Both cases involved transactions structured to hedge the companies’ exposure to exchange rates. In each instance, the transactions were intended to be tax neutral. As it turned out, the Canada Revenue Agency determined they were not. Fairmont and Jean Coutu both accepted the CRA’s determinations, but applied to the court to rectify the transactions in a manner that would make them tax neutral.

In Jean Coutu’s case, the Quebec Court of Appeal refused rectification, finding that the company’s “general intention” to avoid tax was “not sufficiently determinate” to invoke the doctrine. In Fairmont’s case, the Ontario Court of Appeal came to the opposite conclusion, ruling that rectification was appropriate where the parties had a “common continuing intention” to effect a transaction without attracting tax liability.

The Supreme Court opted for the traditional view of rectification, denying the remedy in both cases before it.
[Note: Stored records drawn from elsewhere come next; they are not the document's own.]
First-principles data

1. an O vacancy near the interface of amorphous SiO2 on amorphous InGaZnO4 (model 2), 5.4 Å into the amorphous SiO2 from interface 1, total charge 0, reaction: Si-Si + HCl → Si-Cl + H-Si: r²SCAN (remark: one path at one site in one model; may include a change elsewhere in the stack; not checked against measurements) E_IS − E(site⁰) − E(HCl, gas) -0.17 eV, transition-state energy, E_TS, with the bare neutral site and HCl in the gas phase as the energy zero 1.49 eV, FS energy referenced to the separated reactants, neutral site and gas-phase HCl 0.10 eV
2. the reaction Si2H6* → SiH3SiH2* + H* on Si-terminated C54-TiSi2(111) precovered with 8.8 Br per nm², 1.36 nm² cell: RPBE//rev-vdW-DF2 (remark: the layer has a lower arrangement that the search missed; the surface itself rearranges; the search may have missed a lower arrangement of the layer; may include a further rebuilding of the surface; the layer is metastable) apparent activation energy relative to the gas-phase reactant 2.30 eV
3. OH-terminated amorphous SiO₂ (4.1 OH nm⁻²), H2 adsorbed on a full inhibitor layer of benzotriazole (bound by benzotriazole + OH* → C6H4N3* + H2O; 2.1 per nm²), 1.45 nm² cell, gas at 10 Pa: transition-state theory on r²SCAN+rVV10 (remark: this method missed its lab check on layers' densities and losses; one patch of a glass that a learned potential made; the slab has a lower form) log10(equilibrium coverage) of the molecularly adsorbed species at 250 °C, as a fraction of sites and with reactions neglected -7.1
4. adsorbate-free Si(100) with buckled Si-Si dimers in a p(2×2) arrangement, surface Si atom (bonded to 3 Si, and to Cl of the adsorbate; 0.3 Å below the adsorbate-free surface's top heavy atom; one of 4 alike) beside reacted SnCl4 (split into Cl2Sn (on Si) and 2 × Cl (on Si)), coverage 0.85 per nm²: r²SCAN on r²SCAN+rVV10 geometries (remark: other products may be lower) net Bader charge of the silicon atom in the ground state 0.60 e, final-state Bader charge of Si, including the core-hole charge -0.52 e, initial-state Si 2p3/2 CLS range over like atoms (max − min) 0.21 eV
5. bare (110) face of molybdenum, reaction Hf(OtBu)4 → C16H35HfO4* + H* (by C-H scission; Hf(OtBu)4 = tetrakis(tert-butoxo)hafnium), 1.54 nm² cell: optB88-vdW//r²SCAN+rVV10 (remark: not checked against measurements) reaction energy to the adsorbed products, relative to the separated reactants -3.03 eV
6. bare (110) face of tungsten, reaction Zr(NMe2)4 → Zr(NMe2)3* + NMe2* (Zr(NMe2)4 = tetrakis(dimethylamido)zirconium) at a full inhibitor layer of acetic acid (bound by AcOH → C2H3O2* + ½ H2; 7.4 per nm²), less one molecule per cell,, 1.48 nm² cell, gas at 10 Pa: transition-state theory on optB88-vdW//r²SCAN+rVV10 (remark: not checked against measurements; a higher saddle may lie on the way; from a constrained structure, not a true saddle; the inhibitors move aside, over an unknown barrier; with estimated vibrations) log10 of the forward rate constant from the adsorbed state (s⁻¹) at 250 °C -21.8
7. the gas-phase dissociative ionization e⁻ + V(NH2)3 → V(NH2)2⁺ + NH2 + 2 e⁻: PBE0-D3(BJ)//ωB97X-D3(BJ) (remark: not checked against measurements) thermochemical reaction threshold ΔE(0 K) 10.25 eV
8. O vacancy near the interface of SiO₂ on Si₀.₇₅Ge₀.₂₅(110) at the in-plane lattice constant of Si, 5.5 Å into the amorphous SiO2 from interface 2, at a site bonded to 2 Si: HSE (remark: one site in one model) total spin moment in charge state +2 0.00 μ_B, shortest Si–Si internuclear distance across the vacancy with defect charge q = +2 5.02 Å
9. Σ11 [11̄0] (554)_1/(1̄1̄8)_2 asymmetric tilt boundary in an fcc Cu bicrystal: r²SCAN (remark: may depend on the cell's size) radius of the largest sphere that contains no nucleus 2.01 Å
10. free-standing (110) slab of tetragonal (P42/nmc) ZrO₂ with 6 cation layers, indexed on a 3.6 × 3.6 × 5.2 Å cell, with 2 × (O replaced by 2 F) on each face per 26 Å² cell: r²SCAN+rVV10 (remark: not checked against measurements; it may have no barrier to the lower form; only metastable) surface energy γ (mean of both faces, relative to the crystal and free HF and H2O at 0 K) -1.32 J m-2, E_form referenced to monoclinic P21/c bulk and free molecular HF and H₂O at 0 K -302.7 meV per cation, reaction energy relative to the bare film per O replaced by 2 F, consuming HF and releasing H₂O (negative if favorable) -2.855 eV, energy relative to the most stable structure found for this film 39 meV per cation, absolute electrostatic potential energy difference between the vacuum regions on either side of the slab 0.12 eV, IE shift vs. bare film (from bulk E_v, avg. of both faces) 0.15 eV
11. amorphous In-Ga-Zn oxide (In:Ga:Zn = 4:1:1), In atom (bonded to 6 O; 3.34 Å from the defect) at an O vacancy (charge +2; the missing O was bonded to 3 In and 1 Ga; nearest metals Ga at 1.6 Å, In at 2.1 Å, In at 2.5 Å, In at 2.8 Å and In at 3.3 Å): r²SCAN (remark: such values missed their lab check, which had only other elements; a learned potential made the glass) indium-115 quadrupolar coupling C_Q -81 MHz, quadrupolar asymmetry 0.31
12. polar orthorhombic (Pca21) ZrO2 with Tb on 6.25% of the cation sites and compensating vacancies on 1.56% of the O sites, stress-free, one quasi-random Zr30Tb2O63 cell, single domain, axis 1 the long one and 3 along the polarization as counted from fluorite: r²SCAN (remark: not checked against measurements) e33 -1.03 C m⁻², e31 -1.12 C m⁻², e32 -1.62 C m⁻², e15 -0.10 C m⁻², e24 0.82 C m⁻²
13. reaction CH₃C(O)OOH + Si(GeH₃)₄ → CH₃COOH + Si(GeH₃)₃(OGeH₃) in aqueous solution, undissociated molecules at 1 mol/L in pure water, no explicit solvent: ωB97M-V/C-PCM//B3LYP-D4 (remark: checked against only a few measurements) Gibbs free energy of reaction at 25 °C -398.1 kJ/mol
14. hydrogen-covered Si₀.₇₅Ge₀.₂₅ (001) surface with 2×1 periodicity, apart from the reaction site, with in-plane lattice constrained to silicon (ε = −1.0%), reaction SiH2Cl2(g) → SiH2Cl* + Cl* (dissociative adsorption; SiH2Cl goes to the Ge atom and Cl to the Si atom) at the two atoms of one dimer (bare Si and bare Ge), 2.36 nm² cell: transition-state theory on ωB97M-V//r²SCAN+rVV10 (remark: r2SCAN+rVV10 missed its lab check on barriers; a barrierless path may exist; one random arrangement of the alloy) log10 of the gas-surface reaction rate in s⁻¹ per free site at a reactant gas pressure of 1 Torr and 400 °C 2.9, log10 of the gas-surface reaction rate in s⁻¹ per free site at a reactant gas pressure of 1 Torr and 600 °C 2.6, log10 of the gas-surface reaction rate in s⁻¹ per free site at a reactant gas pressure of 1 Torr and 800 °C 2.4, log10 of the gas-surface reaction rate in s⁻¹ per free site at a reactant gas pressure of 1 Torr and 1000 °C 2.3, base-10 logarithm of the rate constant (s⁻¹) at 400 °C, with the adsorbed state as the initial state 10.1, base-10 logarithm of the rate constant (s⁻¹) at 600 °C, with the adsorbed state as the initial state 10.4
15. amorphous InGaZnO₄, O atom (bonded to 1 In, 1 Ga and 1 Zn; 3.98 Å from the defect) at an O vacancy holding one H (charge -1; as H on metal; the missing O was bonded to 2 In, 1 Ga and 1 Zn; nearest metals Zn at 1.6 Å, Ga at 2.2 Å, In at 2.4 Å, Ga at 3.1 Å and In at 3.3 Å): HSE06 on r²SCAN geometries (remark: such values missed their lab check; a learned potential made the glass; metals trap two of the electrons, and in HSE06 such forms are almost never as stable as charge +1) nuclear quadrupole coupling constant C_Q of ¹⁷O 4.44 MHz
16. Σ51 (117)[1-10] symmetric tilt grain boundary in fluorite NiSi2: r²SCAN (remark: a lower structure may exist; may depend on the cell's size) closest Ni-Ni approach 2.54 Å, minimum Ni-Si distance 2.21 Å, closest Si-Si approach 2.32 Å
17. gas-phase dissociation LaEtCl2 → LaEtCl + Cl: PBE0-D3(BJ)//ωB97X-D3(BJ) (remark: not checked against measurements) dissociation energy at 0 K 5.32 eV
18. the Ca adatom on Ca-terminated C15 Al2Ca(111), top atoms shifted to the lowest form found in the cut's own cell: r²SCAN + transition-state theory with r²SCAN vibrations (remark: this method missed its lab check on pure metals' adatoms; uses lower magnetic states in which it wasn't relaxed; this form of the face wouldn't be stable in equilibrium) log10[D_defect (cm²/s)] at T = 300 °C -5.4, log10 of the mass-transfer surface diffusivity δ_s·D_s in cm^3/s at 100 °C, stoichiometric composition -30.8, log10 of the mass-transfer surface diffusivity δ_s·D_s in cm^3/s at 300 °C, stoichiometric composition -23.0, log10 of the mass-transfer surface diffusivity δ_s·D_s in cm^3/s at 400 °C, stoichiometric composition -20.9
19. the gas-phase ion-pair formation e⁻ + SnMe(OMe)3 → Sn(OMe)3⁻ + CH3⁺ + e⁻: PBE0-D3(BJ)//ωB97X-D3(BJ) (remark: not checked against measurements) thermochemical reaction threshold ΔE(0 K) 9.77 eV
20. amorphous indium gallium zinc oxide with an atomic ratio of In:Ga:Zn = 1:4:1, Ga atom (bonded to 6 O; 3.86 Å from the defect) at interstitial H (charge -1; as a hydroxyl; nearest metals Ga at 2.4 Å, Zn at 2.5 Å, Zn at 2.5 Å, Ga at 2.8 Å and In at 3.0 Å): LAK on r²SCAN geometries (remark: such values missed their lab check; a learned potential made the glass; it may ionize in a larger cell; metals trap two of the electrons, and in HSE06 such forms are almost never as stable as charge +1) quadrupole interaction constant C_Q of the ⁷¹Ga nucleus -7.7 MHz
21. the reaction SiI3N(CH3)2* → N(CH3)2* + SiI3* on Si-terminated Mo3Si(110): r²SCAN+rVV10//rev-vdW-DF2 (remark: the same calculation in rev-vdW-DF2 missed its lab check) apparent activation energy relative to the gas-phase reactant -1.00 eV
22. substitutional Cl on the Rh site 3.3 Å below the Si-terminated (011) surface of MnP-type RhSi, axes b < a < c, Cl relaxes off the site: RPBE on rescaled rev-vdW-DF2 geometries (remark: the same calculation in rev-vdW-DF2 missed its lab check on pure metals; a whole plane shifted sideways, so it may depend on the slab's size) Cl-for-Rh substitutional energy with μ(Cl) = E(HCl, gas) − ½E(H₂, gas) and μ(Rh) = E(solid Rh) per atom 4.93 eV
23. NH on P's site in free-standing monolayer phosphorene: r²SCAN+rVV10 (remark: such values missed their lab check) donor level (+/0) above E_v -0.30 eV, donor level (+/0) below E_c 1.33 eV, absolute (+1/0) transition level (vacuum level = 0) -5.50 eV, acceptor level (0/-) above E_v 0.78 eV, acceptor level (0/-) below E_c 0.26 eV, absolute (0/-1) transition level (vacuum level = 0) -4.42 eV
24. adsorbed CH₃C(C)NH on Rh(111): rev-vdW-DF2 shortest C-Rh distance (adsorbate C, surface Rh) 1.97 Å, shortest N-Rh distance (adsorbate N, surface Rh) 2.05 Å, longest intra-adsorbate C-C bond length 1.49 Å, r(C–H) within the adsorbate 1.10 Å, r(C–N) within the adsorbate 1.32 Å, r(N–H) within the adsorbate 1.02 Å
25. SiN:H (amorphous, H content 20 at.%, model Si₄₄N₆₂H₂₆), reaction Si-H + H2S → Si-SH + H2 of one molecule with one Si-H bond, mean over 3 typical bonds: rev-vdW-DF2 on r²SCAN+rVV10 geometries (remark: barely checked against measurements; the glass is a bond-switching model; probably about 0.2 eV too low, to judge by coupled cluster on molecules) transition-state energy relative to the gas-phase molecule and pristine glass 1.96 eV
26. SiBr₄ on am-Al₂O₃ with a surface OH concentration of 7.2×10¹⁴ cm⁻², coverage 0.90 per nm², intact: r²SCAN+rVV10 (remark: one small patch, and a learned potential made the glass; the surface is metastable, as it has a lower form; at best metastable, as a reacted form is lower in r2SCAN+rVV10) slab deformation energy 0.94 eV, molecular deformation energy on adsorption 2.32 eV, interaction energy of the strained adsorbate and surface in the distortion/interaction analysis -4.23 eV, non-local dispersion part of the adsorption energy -0.46 eV, ΔE_ZPE on adsorption 0.01 eV, highest-frequency harmonic mode of the adsorbate 773 1/cm
27. adsorbate-free Ru (0001) facet, O atom (bonded to 2 H, and to Ru of the surface) of intact adsorbed H2O, coverage 0.99 per nm²: r²SCAN ΔSCF on r²SCAN+rVV10 geometries O 1s binding energy (referenced to the Fermi level, calibrated to one measured line) 533.22 eV
28. WAl5 [P6322], (10-11) surface, outer planes as cut: Al/W/Al/Al at depths of 0.0/0.3/0.6/1.0 Å: optB88-vdW//rev-vdW-DF2 (remark: not checked against measurements) surface energy γ (at mid-range chemical potentials) 1.95 J m-2
29. YNi4B [P6/mmm], r2SCAN structure: r²SCAN + spin-orbit coupling + Boltzmann transport with a constant mean free path (remark: the same calculation in r2SCAN missed its lab check; a component's sign depends on the scattering that is assumed; so anisotropic that a polycrystal's value can lie far from the mean) low-field Hall coefficient R_0 for H ∥ a at T = 295 K 0.894 ×10⁻¹⁰ m³/C, ordinary part of the weak-field Hall coefficient at 295 K for H//c (R_H < 0 if electron-like) -0.570 ×10⁻¹⁰ m³/C, orientation-averaged normal Hall coefficient at 295 K (low field, negative for n-type conduction) 0.406 ×10⁻¹⁰ m³/C
30. AlV₂C [P6₃/mmc], Ru diffusing by the vacancy mechanism, on Al's site, paired with a vacancy of Al: PBEsol on r²SCAN geometries (remark: not checked against measurements; activation energies built on it missed their lab check) migration barrier within the (001) plane 1.11 eV, maximum saddle-point energy of the dopant-moving jumps, with the lowest dopant–vacancy pair as zero 1.11 eV
31. (0001) LaF₃ surface, reaction La* + 3 F* + 3 CH4(g) → La vacancy + La(CH3)3(g) + 3 HF(g) at a top La atom (originally bonded to 9 F), 1.33 nm² cell: ωB97M-V//r²SCAN+rVV10 (remark: r2SCAN+rVV10 missed its lab check on which materials etch) overall reaction energy per removed atom 15.01 eV
32. two-atom system of uncharged Ca and Lu in free space, lowest electronic state found: scalar-relativistic r²SCAN energy separation of the two lowest-lying electronic configurations found at an internuclear distance of 0.4 Å 0.11 eV, energy separation of the two lowest-lying electronic configurations found at an internuclear distance of 0.45 Å 0.18 eV, energy separation of the two lowest-lying electronic configurations found at an internuclear distance of 0.5 Å 0.12 eV, energy separation of the two lowest-lying electronic configurations found at an internuclear distance of 0.6 Å 0.15 eV, energy separation of the two lowest-lying electronic configurations found at an internuclear distance of 0.7 Å 0.16 eV, energy separation of the two lowest-lying electronic configurations found at an internuclear distance of 0.8 Å 0.30 eV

In so doing, the Supreme Court overruled the broader approach and found that rectification was limited to cases in which an agreement had not been recorded correctly in a written document.

“The written or oral expression of a contract can be amended if there is a discrepancy between it and the contracting parties’ true agreement. It cannot be amended where there is no such discrepancy but that true agreement merely produces unintended or unanticipated consequences,” writes Justice Richard Wagner in the Jean Coutu decision.

Rectification, then, is available to give effect to parties’ real intention by amending the written agreement, but not when the goal was to amend the agreement itself. In both the Fairmont and Jean Coutu cases, rectification was not available because the written agreement, although it did have unintended tax consequences, did in fact carry out the parties’ intended transaction. The mistake, then, was not in the way that the agreements were expressed, but rather in the nature of the agreements themselves.

“The result is that rectification is now an extremely limited remedy,” says David Rotfleisch of Rotfleisch & Samulovitch P.C. in Toronto. “You’ll need to have a lot of documents that demonstrate that what you wrote down is not what you intended.”

All of which does not mean that rectification is never available when unintended tax consequences follow. “Rectification may still be available to remedy unexpected tax liabilities, provided the circumstances warrant rectification under the traditional equitable rectification doctrine,” Cobb says.